MiloszKrajewski / K4os.Compression.LZ4

LZ4/LH4HC compression for .NET Standard 1.6/2.0 (formerly known as lz4net)
MIT License
675 stars 77 forks source link

Question: ReadAsync on LZ4EncoderStream? #57

Closed jdvor closed 3 years ago

jdvor commented 3 years ago

Is there a way how to set-up stream compression where something is reading from the compressing stream? In similar fashion to this:

var blobClient = containerClient.GetBlobClient(blobName);
using var fileStream = File.Open(filePath, FileMode.Open, FileAccess.Read, FileShare.Read);
using var lz4Stream = LZ4Stream.Encode(fileStream, lz4Opts, leaveOpen: true);

// blobClient is Azure.Storage.Blobs.BlobClient
// it will try to read lz4Stream and it will fail with InvalidOperationException: "Operation ReadAsync is not allowed for LZ4EncoderStream"
//    at K4os.Compression.LZ4.Streams.Internal.LZ4StreamBase.ReadAsync(Byte[] buffer, Int32 offset, Int32 count, CancellationToken cancellationToken)
var result = await blobClient.UploadAsync(lz4Stream, overwrite: true).ConfigureAwait(false);

lz4Stream.Close();
fileStream.Close();

The solution in this case might be an intermediary MemoryStream to which lz4Stream would be copied entirely, but that would kind of defeats whole purpose of streaming approach to compression, no?

This works, but feels wrong:

var blobClient = containerClient.GetBlobClient(blobName);
var fileInfo = new FileInfo(filePath);
using var fileStream = fileInfo.Open(FileMode.Open, FileAccess.Read, FileShare.Read);
using var intermediaryStream = new MemoryStream((int)fileInfo.Length / 4);
using var lz4Stream = LZ4Stream.Encode(intermediaryStream, lz4Opts, leaveOpen: true);
fileStream.CopyTo(lz4Stream);
lz4Stream.Flush();
intermediaryStream.Seek(0, SeekOrigin.Begin);

var result = await blobClient.UploadAsync(intermediaryStream, overwrite: true).ConfigureAwait(false);

lz4Stream.Close();
fileStream.Close();
MiloszKrajewski commented 3 years ago

I assume you want compression to be done on read. Like you give it uncompressed stream start reading from it and you get compressed bytes?
####
Exercise goal ▸ In the thread about ReadAsync on LZ4EncoderStream, which type of exception does jdvor's first code sample say the read attempt will fail with?

Data provided ▸
####
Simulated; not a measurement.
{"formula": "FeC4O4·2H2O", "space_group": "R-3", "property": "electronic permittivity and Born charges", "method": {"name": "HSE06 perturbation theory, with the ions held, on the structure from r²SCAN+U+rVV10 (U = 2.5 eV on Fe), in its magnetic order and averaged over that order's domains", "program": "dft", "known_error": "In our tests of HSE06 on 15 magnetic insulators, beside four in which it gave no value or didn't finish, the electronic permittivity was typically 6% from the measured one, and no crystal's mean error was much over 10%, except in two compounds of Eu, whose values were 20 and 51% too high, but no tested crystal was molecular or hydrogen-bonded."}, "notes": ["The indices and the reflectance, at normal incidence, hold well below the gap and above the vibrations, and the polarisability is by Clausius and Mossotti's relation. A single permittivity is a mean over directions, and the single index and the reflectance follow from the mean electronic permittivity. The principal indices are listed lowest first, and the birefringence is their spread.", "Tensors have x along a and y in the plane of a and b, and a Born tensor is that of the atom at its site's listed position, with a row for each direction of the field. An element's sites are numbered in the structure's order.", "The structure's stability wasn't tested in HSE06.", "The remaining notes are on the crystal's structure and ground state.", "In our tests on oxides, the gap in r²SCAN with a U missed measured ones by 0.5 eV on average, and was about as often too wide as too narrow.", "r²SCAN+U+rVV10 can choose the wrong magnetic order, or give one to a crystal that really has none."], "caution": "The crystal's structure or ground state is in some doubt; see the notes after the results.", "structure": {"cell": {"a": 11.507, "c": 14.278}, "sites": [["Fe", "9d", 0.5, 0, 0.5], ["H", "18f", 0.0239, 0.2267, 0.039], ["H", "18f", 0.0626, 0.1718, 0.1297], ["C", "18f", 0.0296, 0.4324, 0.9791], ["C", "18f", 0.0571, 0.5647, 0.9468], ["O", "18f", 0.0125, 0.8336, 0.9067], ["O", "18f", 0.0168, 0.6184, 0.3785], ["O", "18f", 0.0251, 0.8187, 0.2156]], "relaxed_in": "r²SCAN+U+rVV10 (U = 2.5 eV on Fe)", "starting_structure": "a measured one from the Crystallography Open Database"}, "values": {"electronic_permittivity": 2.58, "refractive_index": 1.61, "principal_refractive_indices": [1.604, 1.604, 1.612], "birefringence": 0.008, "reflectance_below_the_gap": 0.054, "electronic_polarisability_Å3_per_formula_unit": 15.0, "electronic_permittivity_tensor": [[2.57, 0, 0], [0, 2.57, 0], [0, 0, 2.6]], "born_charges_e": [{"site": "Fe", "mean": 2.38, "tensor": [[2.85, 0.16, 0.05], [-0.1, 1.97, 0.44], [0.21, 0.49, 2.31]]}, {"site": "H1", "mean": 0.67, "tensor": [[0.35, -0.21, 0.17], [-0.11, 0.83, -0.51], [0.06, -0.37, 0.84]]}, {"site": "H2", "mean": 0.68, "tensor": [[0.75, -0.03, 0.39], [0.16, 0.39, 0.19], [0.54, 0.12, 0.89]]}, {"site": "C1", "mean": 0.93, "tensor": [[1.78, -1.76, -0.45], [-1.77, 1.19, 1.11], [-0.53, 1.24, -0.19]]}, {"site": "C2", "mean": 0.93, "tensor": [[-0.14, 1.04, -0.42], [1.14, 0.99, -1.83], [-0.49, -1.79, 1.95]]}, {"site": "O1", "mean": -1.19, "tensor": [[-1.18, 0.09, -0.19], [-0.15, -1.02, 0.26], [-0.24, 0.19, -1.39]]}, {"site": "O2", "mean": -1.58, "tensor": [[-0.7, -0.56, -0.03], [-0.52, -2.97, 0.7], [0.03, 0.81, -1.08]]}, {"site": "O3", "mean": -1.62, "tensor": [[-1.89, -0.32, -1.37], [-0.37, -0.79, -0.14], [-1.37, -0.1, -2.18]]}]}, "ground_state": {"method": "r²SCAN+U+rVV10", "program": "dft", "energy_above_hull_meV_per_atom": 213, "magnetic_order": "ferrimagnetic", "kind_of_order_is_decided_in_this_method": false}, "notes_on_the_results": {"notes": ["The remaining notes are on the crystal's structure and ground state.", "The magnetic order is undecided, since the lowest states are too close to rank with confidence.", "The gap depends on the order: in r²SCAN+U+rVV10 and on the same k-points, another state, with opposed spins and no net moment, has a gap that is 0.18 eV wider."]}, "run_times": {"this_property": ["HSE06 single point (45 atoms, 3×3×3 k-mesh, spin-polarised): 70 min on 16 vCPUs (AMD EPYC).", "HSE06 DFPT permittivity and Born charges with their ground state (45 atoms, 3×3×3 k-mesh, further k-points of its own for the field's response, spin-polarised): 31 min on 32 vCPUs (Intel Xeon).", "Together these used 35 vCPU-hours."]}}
####
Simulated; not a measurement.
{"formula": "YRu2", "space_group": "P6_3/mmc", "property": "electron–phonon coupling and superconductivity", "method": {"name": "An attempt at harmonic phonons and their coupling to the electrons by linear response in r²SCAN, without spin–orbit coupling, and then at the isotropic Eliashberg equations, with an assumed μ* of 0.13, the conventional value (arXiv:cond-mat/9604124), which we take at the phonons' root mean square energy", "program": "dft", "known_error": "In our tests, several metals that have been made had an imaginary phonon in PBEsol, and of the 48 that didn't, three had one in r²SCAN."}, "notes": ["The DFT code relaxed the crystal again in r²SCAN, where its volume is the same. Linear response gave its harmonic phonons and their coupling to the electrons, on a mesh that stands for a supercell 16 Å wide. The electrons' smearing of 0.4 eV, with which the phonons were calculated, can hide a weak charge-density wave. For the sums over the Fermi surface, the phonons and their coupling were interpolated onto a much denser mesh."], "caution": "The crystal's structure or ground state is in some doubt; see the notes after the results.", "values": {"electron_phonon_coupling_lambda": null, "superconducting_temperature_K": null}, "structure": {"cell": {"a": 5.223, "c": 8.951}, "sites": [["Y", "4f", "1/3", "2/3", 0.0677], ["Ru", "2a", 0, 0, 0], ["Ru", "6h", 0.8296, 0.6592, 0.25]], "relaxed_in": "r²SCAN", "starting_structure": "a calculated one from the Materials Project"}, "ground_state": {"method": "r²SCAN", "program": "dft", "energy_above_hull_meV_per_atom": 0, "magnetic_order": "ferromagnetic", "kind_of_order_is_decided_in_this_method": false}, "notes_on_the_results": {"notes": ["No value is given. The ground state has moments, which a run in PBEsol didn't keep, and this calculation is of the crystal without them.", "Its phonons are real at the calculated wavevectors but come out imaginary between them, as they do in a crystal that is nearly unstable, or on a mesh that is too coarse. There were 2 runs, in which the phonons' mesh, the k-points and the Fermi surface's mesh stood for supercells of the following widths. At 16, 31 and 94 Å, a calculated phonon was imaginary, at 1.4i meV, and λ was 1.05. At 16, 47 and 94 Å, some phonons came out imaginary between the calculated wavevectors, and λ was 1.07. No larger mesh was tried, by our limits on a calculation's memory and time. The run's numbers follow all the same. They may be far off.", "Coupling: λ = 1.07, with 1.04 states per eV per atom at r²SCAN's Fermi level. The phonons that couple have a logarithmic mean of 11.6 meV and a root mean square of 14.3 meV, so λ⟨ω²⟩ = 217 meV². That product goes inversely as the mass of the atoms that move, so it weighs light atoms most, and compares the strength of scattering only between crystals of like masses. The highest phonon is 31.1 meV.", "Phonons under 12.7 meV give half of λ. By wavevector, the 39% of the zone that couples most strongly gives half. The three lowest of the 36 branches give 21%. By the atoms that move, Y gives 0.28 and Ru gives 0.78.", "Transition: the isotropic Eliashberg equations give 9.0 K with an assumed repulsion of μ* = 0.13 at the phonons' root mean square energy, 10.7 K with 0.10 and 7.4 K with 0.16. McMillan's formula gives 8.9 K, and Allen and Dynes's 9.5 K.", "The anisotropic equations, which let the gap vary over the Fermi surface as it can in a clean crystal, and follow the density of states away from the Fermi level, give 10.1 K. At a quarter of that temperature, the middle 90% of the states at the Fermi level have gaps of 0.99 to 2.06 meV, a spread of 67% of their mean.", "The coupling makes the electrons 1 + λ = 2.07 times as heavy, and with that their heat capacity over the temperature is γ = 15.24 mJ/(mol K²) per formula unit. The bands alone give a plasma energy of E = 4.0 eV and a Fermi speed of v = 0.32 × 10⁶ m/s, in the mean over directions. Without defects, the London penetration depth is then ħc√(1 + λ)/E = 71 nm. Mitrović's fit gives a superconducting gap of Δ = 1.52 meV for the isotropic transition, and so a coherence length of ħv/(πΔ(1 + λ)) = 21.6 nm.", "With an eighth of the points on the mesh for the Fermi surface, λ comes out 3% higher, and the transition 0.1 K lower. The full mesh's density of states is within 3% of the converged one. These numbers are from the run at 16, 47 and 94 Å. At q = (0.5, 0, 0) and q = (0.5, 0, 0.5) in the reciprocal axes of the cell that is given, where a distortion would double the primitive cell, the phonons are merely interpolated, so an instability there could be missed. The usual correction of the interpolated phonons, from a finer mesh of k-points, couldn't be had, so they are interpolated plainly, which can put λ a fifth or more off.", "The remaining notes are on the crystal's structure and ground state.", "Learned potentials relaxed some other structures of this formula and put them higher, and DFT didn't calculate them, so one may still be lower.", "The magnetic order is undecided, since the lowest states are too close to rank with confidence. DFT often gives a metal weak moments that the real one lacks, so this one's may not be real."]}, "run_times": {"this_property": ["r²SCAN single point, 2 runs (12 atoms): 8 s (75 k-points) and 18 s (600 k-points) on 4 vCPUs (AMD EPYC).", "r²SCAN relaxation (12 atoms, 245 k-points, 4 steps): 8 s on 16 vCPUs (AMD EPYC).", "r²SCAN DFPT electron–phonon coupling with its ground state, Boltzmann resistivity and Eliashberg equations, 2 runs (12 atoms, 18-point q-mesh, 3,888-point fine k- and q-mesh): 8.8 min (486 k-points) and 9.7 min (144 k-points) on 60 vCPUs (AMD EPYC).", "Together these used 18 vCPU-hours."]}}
####
Answer to this problem ▸ InvalidOperationException